Registration like turtle -PPP

The ruling People’s Progressive Party says it is dissatisfied with the pace of several parts of the house-to-house registration and contends that at this rate GECOM will not be ready to hold local government elections this year or even next year.

The party is therefore calling on the commission to take the necessary measures to improve its work so that there can be local government polls this year.At a press briefing yesterday party General Secretary Donald Ramotar told reporters that while the party was pleased that at the moment the commission had registered over half of those eligible, it was dissatisfied with several other aspects of the process. GECOM officials could not be contacted for comment on the PPP statement yesterday. In its most recent statement, GECOM had said that the PPP and the PNCR were satisfied with the pace of the registration.

Donald RamotarRamotar explained yesterday that the party only came to its position recently following its meeting with the commission last month up to which time it had not received important information as it related to transactions.

After digesting the information, Ramotar said with the time that the commission is taking to edit and encode the information from the field “it is clear that (the designated) time frame (of six months) cannot be met.”

He further stated that the commission’s editing department has approximately 65 staff. “The editing began on January 9, 2008 and by April 13 the staff there edited 78,684. This was done in (96) days. This means that the rate is some 820 per day.” He added that if one were to assume that the editing is being done by some 65 staff, the rate is only 13 per person, per day.

“We believe that this is absolutely unacceptable,” he said.

Encoding

He told reporters too that the situation was more critical in relation to the encoding process. According to Ramotar the encoding department of the commission has approximately 100 staff and so far they have completed 38,331 transactions since January 18, 2008, the date that encoding started. He then determined that the encoders were doing 441 transactions per day, which means that each encoder was doing less than five transactions per day.

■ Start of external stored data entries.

DFT results

crystal; symmetry; functional; remark; ΔE_f [eV atom⁻¹]
Hg2Zn3Se3Te2; Cm; LDA; doubtful: it includes the strain energy of another functional's geometry; -0.28
Sc2GeTe4; Fd-3m; LDA; -; -0.84
YbPo; Fm-3m; HSE06; doubtful: it includes the strain energy of another functional's geometry; -1.53
K2TeAt6; I4/m; OFR2; doubtful: it includes the strain energy of another functional's geometry; -0.86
1. Cu3AsSe4 (space group I-42m, tetragonal), [110]–[001] shear strain: +3%: PET-MAD-S 1.6 (machine-learned potential) lowest zone-center optical phonon frequency (negative if imaginary) 62.15 1/cm
2. NiYSi2 (space group R-3m, rhombohedral): OFR2 cell volume per atom 16.2 Å³/atom
3. SnCd2GeN4 (space group I-4, tetragonal): HSE06 cell volume per atom 14.2 Å³/atom
4. AlIn4N5 (space group R3m, rhombohedral): r²SCAN ρ 6.352 g/cm^3, mean NN distance 2.074 Å, lattice parameter a 3.442 Å, unit-cell parameter c 42.52 Å, avg. NN distance at the N site (4 neighbors) 2.116 Å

First-principles data

MACE-MPA-0 (machine-learned potential) run on Sc4La3BiO12 (No. 1) finished: K_0 = 120 GPa
PET-OMAD-S (machine-learned potential) run on LiAgAl2Se4 (No. 121) finished: K_0 = 49 GPa
PBEsol run on NiInSn (No. 46) finished: K_0 = 102 GPa
MACE-MPA-0 (machine-learned potential) run on Bi3SbO8 (No. 2) finished: K_0 = 93 GPa
PET-OMat-S (machine-learned potential) run on PdNi2Ga (P4/mmm) finished: K_0 = 169 GPa
PBEsol run on La5YSc2O12 (P1) finished: K_0 = 134 GPa
PET-MAD-S 1.6 (machine-learned potential) run on Mo6CuAl (Pm-3) finished: K_0 = 195 GPa
HSE06 run on WRuN2 (No. 156) (remark: doubtful: it relaxed to a cell whose proportions differ from the given one's by over 8%) finished: K_0 = 301 GPa
SevenNet-0 (machine-learned potential) run on YMn2O6 (No. 162) finished: K_0 = 135 GPa
PBEsol run on AlB2P2As (I-4m2) finished: K_0 = 124 GPa
PET-OMat-S (machine-learned potential) run on Y4ZrTa3As4 (C2/m) finished: K_0 = 106 GPa
HSE06 run on NaCuS (No. 194) finished: K_0 = 48 GPa
PET-OMat-S (machine-learned potential) run on CdHgZnS3 (No. 8) finished: K_0 = 56 GPa
HSE06 run on Sc2SnN3 (No. 71) finished: K_0 = 178 GPa
PBEsol run on MoGeSi (No. 12) finished: K_0 = 199 GPa
LDA run on WS2O (No. 191) finished: K_0 = 111 GPa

We ran r2SCAN on AlGaB2N4 (Amm2) (+2% uniaxial strain along [001]) and found that its cell volume per atom is 8.3 Å^3/atom.
When a free-standing 2D crystal of MoTe₂ is calculated with r2SCAN, the calculated energy band gap is 1.13 eV.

| crystal | symmetry | system | functional | remark | defect formation enthalpy ΔHf [eV] |
|---|---|---|---|---|---|
| Ba5Bi2O2 | P4/mmm | neutral H_i defect, 36-atom host supercell, chemical potentials taken from the elemental phases | vdW-DF2 | doubtful: it includes the strain energy of another functional's geometry | 1.03 |
| ZrTi3Pd12 | P4/mmm | neutral V_Pd defect (site 4 of 5), 32-atom host supercell, chemical potentials taken from the elemental phases | DFT-PBEsol | - | 2.32 |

“Clearly at this rate GECOM will not be ready to hold Local Government elections this year or even next year. GECOM may be ready in time for the General Elections in 2011,” he declared,

Ramotar maintained that his party found the situation totally unacceptable, particularly since a large amount of resources was being pumped into the commission, adding that the Guyanese people have a right to expect much better.

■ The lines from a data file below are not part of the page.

| crystal | space group | system | theory | remark | net magnetic moment μ [μB/atom] |
|---|---|---|---|---|---|
| HfO₄V | Pmc2₁ | +0.5% uniaxial strain along [001] | DFT-PBE | - | 0.17 |
| Ba₂F₂Fe₂OS₂ | I4/mmm | - | DFT-PBE | - | 0.84 |
| AsMnTi₄ | P4/mcc | - | DFT-PBE | - | 0.00 |
| Fe5Pt3Ni2 | P4/mmm | +0.75% uniaxial strain along [100] | DFT-PBE | - | 1.65 |
| Fe₂Pd | I4/mmm | on the lattice of Fe2Ni | DFT-PBEsol | doubtful | 0.13 |
| MnTe | P63/mmc | +1% uniaxial strain along [11-20] | DFT-PBEsol | not the ground state; doubtful | 1.86 |
| Fe2Pt3 | I4/mmm | on the lattice of Fe2Ni3 | WC | - | 1.00 |
| GaLi₂Mn₃O₈ | R3̄m | at 12 GPa | DFT-PBEsol | - | 0.57 |
| MnPdSi | P6̄2m | on the lattice of NbMnSi | DFT-PBE | - | 0.92 |
| BePPr₃Se₄ | P4̄3m | - | DFT-PBEsol | - | 0.67 |
| CoRu₃ | P6̄m2 | on the lattice of CoCu3 | DFT-PBE | doubtful | 0.00 |
| GeNaNi₃Si | Imm2 | - | DFT-PBE | - | 0.00 |
| alpha-MnO₄S | - | spins ferromagnetic | DFT-r2SCAN | - | 0.83 |
| BiBrMn₂ | R3m | - | rev-vdW-DF2 | - | 0.07 |
| Mn | Im3̄m | at 9 GPa | SCAN | doubtful | 0.85 |
| Fe₂Mn₂Ni₃Pd | Pmmm | -1.5% uniaxial strain along [010] | DFT-PBE | - | 1.84 |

On the issue of original birth certificates being used by the commission as its main source document while passports, deed polls and marriage certificates are supportive documents which registration officers would ask to see, Ramotar said his party was aware of the position the commission had arrived at before hand, but did not expect there would have been so many repercussions.

Name change

He said many persons, who were registered in the past by using baptism certificates or other methods which GECOM had previously agreed to, are now refusing to be registered because it would mean that they would undergo a name change. He said this included women who are divorced and added that the number of persons so affected as at mid-April was 1,713.
Ramotar said his party raised the issue with GECOM and was assured by the commission that women could decide which name they want to use. However, according to him, his party’s feedback was that registration officers were denying registrants this privilege.

Asked about the issues regarding legislation still to be put to the National Assembly which supports GECOM’s hosting of the local government elections, Ramotar said based on his information those pieces of legislation have already been drafted. According to him there has been some agreement on those pieces of legislation and he noted that there was some effort to take them all at once to parliament.

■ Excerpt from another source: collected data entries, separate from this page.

Calculated properties

When SnPb3S4 (space group Cmmm) (at 4 gigapascals) is calculated with CHGNet 0.3.0 (machine-learned potential), the cell volume per atom is 24.4 Å3/atom.

When BN (space group P-6m2) is calculated with vdW-DF-cx, the C33 is 47.78 GPa, the C44 is 8.96 GPa and the ν (Hill average) is 0.225. Measurements on BN (F-43m) find a Poisson's ratio of 0.12 (single crystal, dense-aggregate value from single-crystal elastic constants).

We ran HSE06 on PbTiO2S (space group P4/mmm) and found that its theoretical minimum direct band gap is 0.933 eV.

When AlGa5P6 (space group Cm) (+2% isotropic strain within the (100) plane) is calculated with HSE06@PBE, the theoretical minimum direct band gap is 2.150 eV.

When Ba4Zn2AsPBi2 (space group Cm) (+1.5% isotropic strain within the (001) plane) is calculated with PBE+D3(BJ), the theoretical band gap Eg is 0.31 eV.

When ScB3N4 (space group Imm2) (at 3 gigapascals) is calculated with rev-vdW-DF2, the theoretical minimum direct band gap is 1.263 eV.

When W2Co2CuAl3 (space group Pmmm) (-0.75% isotropic strain within the (100) plane) is calculated with PBE, the longest center-to-vertex distance in the W coordination polyhedron is 2.727 Å and the out-of-plane strain ε⊥ for the (100) orientation is 1.055 %.

When AgPt3 (space group Pm-3m) (constrained to the CuPt3 lattice) is calculated with WC, the theoretical band gap Eg is 0.00 eV.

In a statement earlier this month, GECOM had disclosed that it met with the PPP/C on April 1 and the PNCR on April 15 on the registration exercise and at that time the parties had said they were satisfied with the pace of the registration exercise while they also raised many concerns and sought assurances about several issues relating to the process.

The PPP had said then it was troubled by GECOM’s non-acceptance of assumed names by which potential registrants are known; other than those documented on birth certificates, and the difficulties associated with accessing the said certificates, particularly for persons in hinterland areas. GECOM chairman Steve Surujbally, according to the statement, had made clear the commission’s decision to reject the national ID card as a valid source document.

That statement also said that during the meeting with the PNCR, the party queried whether the commission’s decision on the unacceptability of an ID card as a source document still stood along with the intention to produce new ID cards after the end of the house-to-house registration exercise.

GECOM said “Dr Surujbally gave the assurance that the commission’s decisions on these matters were still current.”
During that meeting too GECOM said Chief Election Officer Gocool Boodoo gave assurances that the first list of registrants was on the verge of being prepared for internal use by all Registration Officers. He had also said that electronic copies of this list would be shared with the parliamentary parties, as well as the lists of the particulars of new registrants to be added.